● **Aim of the exercise**: Scan the entries below and give the number of lines containing "molecules", with no accompanying words.
Start of Task material
First-principles data

ScTiLa₂O₆ (space group R3̄) / PBEsol / density ρ: 6.168 g cm⁻³ / avg. NN distance r_NN: 2.089 angstrom / a: 5.702 angstrom / lattice parameter c: 13.39 angstrom / mean bond length between the Sc site and its 6 nearest neighbours: 2.079 angstrom
CoPtNi6 (space group Fm-3m) / PBEsol / density ρ: 11.34 g cm⁻³ / avg. NN distance r_NN: 2.503 angstrom / a: 7.080 angstrom / mean bond length between the Co site and its 12 nearest neighbours: 2.503 angstrom
B2 CsCl / PBE / density ρ: 3.781 g cm⁻³ / avg. NN distance r_NN: 3.635 angstrom / a: 4.197 angstrom / mean bond length between the Cl site and its 8 nearest neighbours: 3.635 angstrom; vs experiment: density = 3.99 g/cm³ (CsCl type, 293 K, X-ray density), a = 4.12 Å
ZnHg₃Cd₂Te₆ (space group P3m1), P3m1 order with 10% unlike pairs / r2SCAN / density ρ: 6.685 g cm⁻³ / avg. NN distance r_NN: 2.797 angstrom / a: 4.594 angstrom / lattice parameter c: 45.05 angstrom
Cd₄GeS₃Te₂ (space group I4mm) / LDA / density ρ: 6.316 g cm⁻³ / avg. NN distance r_NN: 2.611 angstrom / a: 3.882 angstrom / lattice parameter c: 30.49 angstrom / mean bond length between the Ge site and its 5 nearest neighbours: 2.674 angstrom
AlYO₃ (space group R3̄c), at 4 GPa / r2SCAN / density ρ: 5.491 g cm⁻³ / avg. NN distance r_NN: 1.948 angstrom / shortest interatomic distance involving Al: 1.876 angstrom; vs experiment: AlYO3 (orthorhombic, Pnma): density = 5.35 g/cm³ (single crystal, undoped)
WZ InP / PBEsol / density ρ: 4.770 g cm⁻³ / avg. NN distance r_NN: 2.543 angstrom / a: 4.149 angstrom / lattice parameter c: 6.809 angstrom / mean bond length between the P site and its 4 nearest neighbours: 2.545 angstrom; vs experiment: InP (P63mc): a = 4.142, c = 6.801 Å (nanostructure, X-ray diffraction); InP (cubic -43m, F-43m): density = 4787 kg/m³, or 4.787 g/cm³
Cs2SnI6 (space group Fm-3m), -0.5% biaxial strain in the (110) plane / PBE / density ρ: 4.386 g cm⁻³ / avg. NN distance r_NN: 3.205 angstrom / shortest I–X distance (X in the first shell): 2.908 angstrom / longest center-to-vertex distance in the I coordination polyhedron: 2.910 angstrom / strain component in the direction normal to (110): 0.370 %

Task: estimate the LDA on r2SCAN geometries result for the coherent twin boundary on (111) in CdTe (space group F-43m) (a rotation twin, under 2% compressive biaxial strain in the plane) (remark: not checked against measurements).
Answer: fault energy 5.1 mJ/m²

Q: What does PBEsol on r2SCAN geometries give for the (111) intrinsic stacking fault in AlAs (space group No. 216) (under 2% compressive biaxial strain in the plane) (remark: not checked against measurements)?
A: The fault energy is 9.1 mJ/m².

Task: estimate the PBEsol on r2SCAN geometries result for the (0001) I2 intrinsic stacking fault in GaN (space group No. 186) (under 3% compressive strain along the plane's normal, counting the work against that constant stress) (remark: not checked against measurements).
Answer: fault energy 56.4 mJ/m²

Q: What does HSE06 on r2SCAN geometries give for the hexagonal stacking band of 4 layers on (111) in TeZn (space group No. 216) (both faces together) (remark: not checked against measurements)?
A: The fault energy is 36.5 mJ/m².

DFT results

Crystal & Symmetry & System & Method & Average DOS within approximately ±0.2 eV of the Fermi level [states/eV per atom] & Strain energy [meV atom⁻¹] & Mean in-plane stress σ$_∥$ (positive = tensile) [GPa] \\
\hline
orthorhombic MoRu$_5$ & No. 65 & (001) plane strained biaxially by +2% & PBEsol & 1.082 & 14.31 & 8.696 \\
DFT results

When one He atom in Si32C16O48H32 model of organosilicate glass (SiCOH) in which one bridge in four is CH2 (site of lowest insertion energy in one supercell, nearest atom of the unperturbed glass 2.93 Å from its center, tightest contact He–H 2.93 Å) is calculated with PBE0-D3(BJ) on r2SCAN+rVV10 geometries (remark: not checked against measurements; the glass is a bond-switching model), the solution energy (from the free gas, negative if bound) is -0.05 eV.
When the gas-phase dissociative ionization e⁻ + HfEt → Hf + C2H5⁺ + 2 e⁻ is calculated with B2GP-PLYP-D3(BJ)//ωB97X-D3(BJ) (remark: not checked against measurements; an atom's spin-orbit lowering may be too small), the thermochemical threshold energy at 0 K is 10.82 eV.
We ran B2GP-PLYP-D3(BJ)//ωB97X-D3(BJ) on electron-impact dissociative attachment of GaH2(OH2) gas forming GaH(OH2) and H⁻ (remark: not checked against measurements) and found that its thermochemical threshold energy at 0 K is 1.24 eV.
We ran PBEsol ΔSCF on r2SCAN+rVV10 geometries on a surface N atom (bonded to 2 H, and to O of the adsorbate; donating an H bond to N; 0.5 Å above the adsorbate-free surface's top heavy atom) beside reacted atomic O (turned into H2NO (with NH2 from the slab, on Si)) on β-Si3N4(10-10) surface with 4.5 NH2 and 4.5 NH groups per nm² (0.76 nm⁻² coverage) (remark: its lab check passed, but had no case like this; other products may be lower; less sure, as electrons probably drifted into a level that the hole pulls down) and found that its core-level N 1s binding energy (from the vacuum level of the adsorbate-free surface, calibrated to one measured line) is 404.71 eV and its core-level N 1s binding-energy shift (relative to the substrate's own line) is 3.24 eV.
We ran r2SCAN+rVV10 on a surface W atom (bonded to 10 W, and to F of the adsorbate; level with the adsorbate-free surface's top heavy atom; one of 4 alike) beside reacted XeF2 (split into Xe (on W) and 2 × F (on W)) on bare W(110) (coverage 0.88 per nm²) (remark: other products may be lower) and found that its shortest bond length W-W is 2.67 Å, its longest bond length W-W is 3.33 Å and its bond length W-F (to the adsorbate) is 2.12 Å.
When free-standing 1T-HfS2 monolayer with Re at the Hf site is calculated with DFT-HSE06 (remark: the defect holds the carrier little better than the perfect sheet does; a charge is only barely stable; such values missed their lab check), the transition level above valence band (+2/+1) is -0.25 eV, the transition level below conduction band (+2/+1) is 2.43 eV and the transition level relative to the vacuum level (+2/+1) is -7.31 eV.
We ran HSE06 on r2SCAN geometries on an O vacancy holding one H (charge 0; as H on metal; the missing O was bonded to 3 In and 1 Ga; nearest metals Ga at 1.9 Å, In at 2.6 Å, In at 2.6 Å, In at 3.2 Å and Ga at 3.2 Å) in reduced-density amorphous InGaZnO4 (ρ = 5.53 g cm⁻³) (remark: not checked against measurements; a learned potential made the glass; this form is never the stable one in HSE06) and found that its standard deviation of the whole ESR pattern from In, Ga and H hyperfine splittings is 497.2 mT, its standard deviation of the whole ESR pattern from In, Ga and H hyperfine splittings (without the nucleus that adds most) is 4.4 mT and its participation ratio of the spin (as a share of a cell of about 170 atoms) is 0.034.
When a single Co adatom on one pseudomorphic layer of Cu grown on Ru(0001) is calculated with r2SCAN+rVV10 (remark: not checked against measurements; a lower route may have been missed; the added element's arrangement is assumed), the barrier for exchange with a surface atom is 0.375 eV.
When one H2 molecule in PSG with a 1:8 P:Si atomic ratio (modeled as Si32P4O74) is calculated with transition-state theory on PBE0-D3(BJ) on r2SCAN+rVV10 geometries (remark: not checked against measurements; the glass is a bond-switching model; uncertain by an order of magnitude or more; a real film may be far more permeable), the log10 of the permeability in mol/(m s Pa) (dilute gas, 25 °C, median over 5 cells) is -20.3, the log10 of the permeability in mol/(m s Pa) (dilute gas, 200 °C, median over 5 cells) is -17.7, the log10 of the permeability in mol/(m s Pa) (dilute gas, 400 °C, median over 5 cells) is -16.3 and the log10 of the permeability in mol/(m s Pa) (dilute gas, 900 °C, median over 5 cells) is -14.8.
We ran DFT-PBEsol on TiO2 (anatase, 16 f.u.) with Ca on 1 of the Ti sites and F on 2 of the O sites (most stable configuration found, cell and ions fully relaxed, P-4m2 symmetry, ideal anatase axes (a ≤ b)) (remark: the same calculation in r2SCAN+rVV10 missed its lab check) and found that its soft-mode frequency along a is 160 cm-1, its soft-mode frequency along b is 160 cm-1, its soft-mode frequency along c is 257 cm-1, its soft-mode share of the ionic permittivity along a is 0.10, its soft-mode share of the ionic permittivity along b is 0.10 and its soft-mode share of the ionic permittivity along c is 0.11.
We ran DFT-HSE06 on an N atom (bonded to 3 Si at 1.74 to 1.76 Å; 5.9 Å from the defect's centre; 0.8 Å into the amorphous Si3N4 from the interface) at a Si vacancy with added 2 H (charge -1; spin moment 1 μB; 4.3 Å into the Si from the interface) in a stack of Si3N4-on-silicon system with (001) substrate orientation (remark: one small model of the interface) and found that its intrinsic-atomic-orbital (IAO) charge of N (ground state) is -1.12 e.
We ran transition-state theory on RPBE with r2SCAN+rVV10's prefactor on a single Ir adatom on bare WC(0001), ending in W (remark: the same calculation in r2SCAN+rVV10 missed its lab check on barriers) and found that its rate per path of hopping in the easiest direction (25 °C) is 0.18 s⁻¹, its rate per path of hopping in the easiest direction (100 °C) is 78 s⁻¹, its rate per path of hopping in the easiest direction (250 °C) is 81000 s⁻¹ and its rate per path of hopping in the easiest direction (400 °C) is 3.8e+06 s⁻¹.
We ran r2SCAN + Boltzmann transport with a constant mean free path on NiCuSb2 (P-3m1) (r2SCAN structure) (remark: not checked against measurements) and found that its transverse orbital magnetoresistance Δρ/ρ (averaged over three axes, with field times mean free path at 100 T nm) is 1.2 %, its transverse orbital magnetoresistance Δρ/ρ (averaged over three axes, with field times mean free path at 1000 T nm) is 34 %, its longitudinal orbital magnetoresistance Δρ/ρ (averaged over three axes, with field times mean free path at 100 T nm) is 0.73 % and its longitudinal orbital magnetoresistance Δρ/ρ (averaged over three axes, with field times mean free path at 1000 T nm) is 20 %.
When the Σ3 (110)/(114)[1-10] asymmetric tilt grain boundary in fluorite NiSi2 is calculated with r2SCAN + Landauer transport (remark: this method missed its lab check on pure metals' clean boundaries), the specific resistance is 3.36 fΩ m², the mean electron reflection probability (incident from the (110) grain) is 64.4 %, the mean electron reflection probability (incident from the (114) grain) is 64.1 % and the Landauer conductance per area is 0.1914 ×10¹⁵ S/m².
We ran RPBE//r2SCAN+rVV10 on the etch step F2(g) → F (on a further Si) + F (on its neighbour Si and the site's own Si), with the surface's Si-Si (the named bond) parted (the first reaction of F2 near the Si-Si back bond of (*Si)2(*SiF)SiF) on Si(100)-(2×1), with one F on each dimer atom (1.18 nm² cell) (remark: not checked against measurements) and found that its adsorption energy before reaction (negative if bound) is 0.18 eV and its reaction energy (from the separated reactants to the product) is -4.87 eV.
We ran r2SCAN+rVV10 on Co/Al(111) (single adatom, B step, triangular microfacet) (remark: this method missed its lab check on barriers; the adatom is metastable, as it's lower once it enters or rearranges the surface; it may sink or react before it hops; a lower route may have been missed) and found that its hopping barrier along the step's foot is 0.584 eV.
We ran scalar-relativistic LDA on the Mo + Hf system (two neutral atoms in free space) (lowest-lying state found, unrestricted orbitals) (remark: unlike r2SCAN's) and found that its net number of unpaired spins (1.6 Å apart) is 0.00.
We ran rev-vdW-DF2 on *HCOOH → *COOH + *H on Ir(111) predosed with fluorine to 11.6 atoms nm⁻² (surface cell area 1.03 nm²) (remark: this method missed its lab check on clean surfaces' barriers; any barrier to entering the layer is left out) and found that its energy of the transition state relative to the gas-phase reactant is -0.89 eV.
We ran HSE06 on r2SCAN geometries on β-phase Ga2O3 (C2/m) at a doping level of 3.2×10²¹ cm⁻³ (Hf substituting for 8.33% of the Ga atoms) (neutral impurity under periodic boundary conditions, site surrounded by 6 O, cell held at the undoped r2SCAN lattice, without spin-orbit coupling) (remark: not checked against measurements) and found that its Fermi level above the conduction band edge (undoped host with as many electrons in rigid bands) is 1.933 eV and its density of states at the Fermi level (undoped host with as many electrons in rigid bands) is 3.4e+21 per eV per cm³.
When the junction with 4 monolayers of bcc Nb(110) between two fcc Ir(111) electrodes (films in order from the bottom, supercell of 6/5/6 surface cells, strained ≤ 0.8% to match, close-packed rows of each film at 19° then 19° to those of the film below, no misorientation between the two leads) is calculated with RPBE (remark: the same calculation in r2SCAN missed its lab check; an idealized interface), the work of adhesion (between the Nb and the upper Ir) is 4.52 J/m².
When the gas-phase dissociative ionization e⁻ + InMe2(OPh) → InMe(OPh) + CH3⁺ + 2 e⁻ is calculated with B2GP-PLYP-D3(BJ)//ωB97X-D3(BJ) (remark: not checked against measurements), the thermochemical threshold energy at 0 K is 12.38 eV.
When (Li, Al)-codoped w-ZnO with Li on 25% and Al on 25% of cation sites (unstressed, disorder represented by a single Zn24Li12Al12O48 quasirandom cell) is calculated with r2SCAN+rVV10 (remark: not checked against measurements), the lattice constant a is 3.157 Å and the lattice constant c is 5.032 Å.
We ran DFT-HSE06 on a Zn atom (bonded to 5 O at 1.91 to 2.20 Å; 1.2 Å into the amorphous InGaZnO4 from the interface) in a stack of atomistic model 2 of the all-amorphous SiO2-on-InGaZnO4 stack (remark: one small model of the interface) and found that its intrinsic-atomic-orbital (IAO) charge of Zn (ground state) is 1.54 e.
When the water-induced splitting of the Si–N linkage of Si(NH2)(OH)2-NH2 (a molecular model of silicon nitride) in aqueous media (3 additional explicit water molecules, pure water, associative mechanism) is calculated with ωB97M-V/C-PCM//B3LYP-D4 (remark: this method missed its lab check), the Gibbs energy of the fourth transition state relative to the separated reactants (Si-N breaks, 25 °C) is 1.0 kJ/mol and the Gibbs energy of the product complex relative to the separated reactants (25 °C) is -38.9 kJ/mol.
We ran DFT-r2SCAN on a freestanding 1.69 nm (111) film of PtAl (P213) (thickness: 24 atomic layers, surfaces: nonequivalent, top termination: Pt, cut 0.87 Å above the next Al layer, temperature: 300 K, current direction: [1-21]) (remark: not checked against measurements) and found that its ballistic conductance per width is 4.21 G₀/nm, its ballistic conductance per cross-sectional area is 0.193 ×10¹⁵ S/m², its ratio to the bulk's ballistic conductance per area is 0.963 and its ratio to the bulk's conductivity (at the same constant relaxation time) is 0.505.
We ran HISS on O interstitial in an amorphous In-Ga mixed oxide (In:Ga = 2:1 by moles of metal) (at a site where it rests at charge 0 as a peroxide ion, with O bonded to In at 2.14 Å, In at 2.15 Å, and O bonded to In at 2.27 Å, In at 2.28 Å, In at 2.63 Å, Fermi level at the conduction band minimum, against ½O2) (remark: a learned potential made the glass; not checked against measurements, and a related check on crystals missed; a single hole may be bound too weakly; one site in one model; a lower form of another sort isn't counted) and found that its formation energy (charge -1) is 0.34 eV.
We ran r2SCAN+rVV10 on a shorted capacitor of polar (Pca21) Hf0.5Zr0.5O2 (111) between Rh(111) electrodes (6 cation planes thick, ordered alloy, fcc Rh strained to fit the film, abrupt single-domain model, polarization counted from cubic fluorite, polarized from bottom to top, with one O vacancy in the outermost layer at the top interface, one per 45 Å², neutral cell) (remark: not checked against measurements) and found that its vacancy formation energy (relative to O2 at 0 K, uncorrected) is 3.64 eV, its number of electrons that the defect gives the bottom electrode's own atoms (Bader) is 0.01 and its number of electrons that the defect gives the top electrode's own atoms (Bader) is 0.82.
We ran DFT-PBEsol on Y-doped wurtzite Al0.83Sc0.17N with Y on 2.08% of cation sites (unstressed, one Al39Sc8YN48 SQS, uniform polarity inversion across the flat-layer hexagonal state) (remark: not checked against measurements) and found that its switching barrier is 116.9 meV per formula unit and its energy of the reversed state relative to the start, with the dopants left in place is 1.2 meV per formula unit.
We ran ωB97M-V/SMD//B3LYP-D4 on OH⁻ attack on the phosphosilicate glass (PSG) model cluster PO(OH)2-OSi(OH)3 in water with rupture of the P–O bond (3 additional explicit water molecules, 1 M etchant, direct pathway without adduct formation) (remark: this method missed its lab check) and found that its Gibbs energy barrier at 25 °C (largest rise from the reactants or any minimum reached first) is 125.9 kJ/mol, its log10 of the Eyring rate per bond in s⁻¹ (25 °C, 1 mol/L of etchant) is -9.3 and its log10 of the second-order Eyring rate constant per bond in L mol⁻¹ s⁻¹ (25 °C, dilute limit) is 7.3.
We ran ωB97M-V with measured sublimation enthalpies and rev-vdW-DF2's formation energy of the solid on the reaction 2 Ni(tmeda)Cl2(g) + 8 SiHCl3(g) → Ni2Si(s) + 2 tmeda(g) + 7 SiCl4(g) + 4 H2(g) (tmeda: tetramethylethylenediamine) (remark: this method missed its lab check) and found that its reaction enthalpy at 298 K is -2.39 eV.
We ran r2SCAN+rVV10 on GeCl2 on an otherwise clean Cu(111) surface (not dissociated, surface concentration 1.14E14 cm-2) (remark: this method missed its lab check; at best metastable, as a reacted form is lower in r2SCAN+rVV10) and found that its adsorption energy (negative if bound) is -1.88 eV.
We ran r2SCAN+rVV10 on the reaction O-MoF5* + H2O → O-MoF4(OH)* + HF (co-reactant's ligand exchange; following O-H* + MoF6 → O-MoF5* + HF; the grafted Mo is bonded to one O of the surface) on α-Al2O3(0001), hydroxylated, 15.3 bridging OH groups/nm² (1.37 nm² surface cell) (remark: not checked against measurements; other bonds change too) and found that its reaction energy (from the separated reactants to the separated products) is -0.46 eV and its desorption energy of the gaseous product is 0.20 eV.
End of Task material
● **Result for this exercise**: 2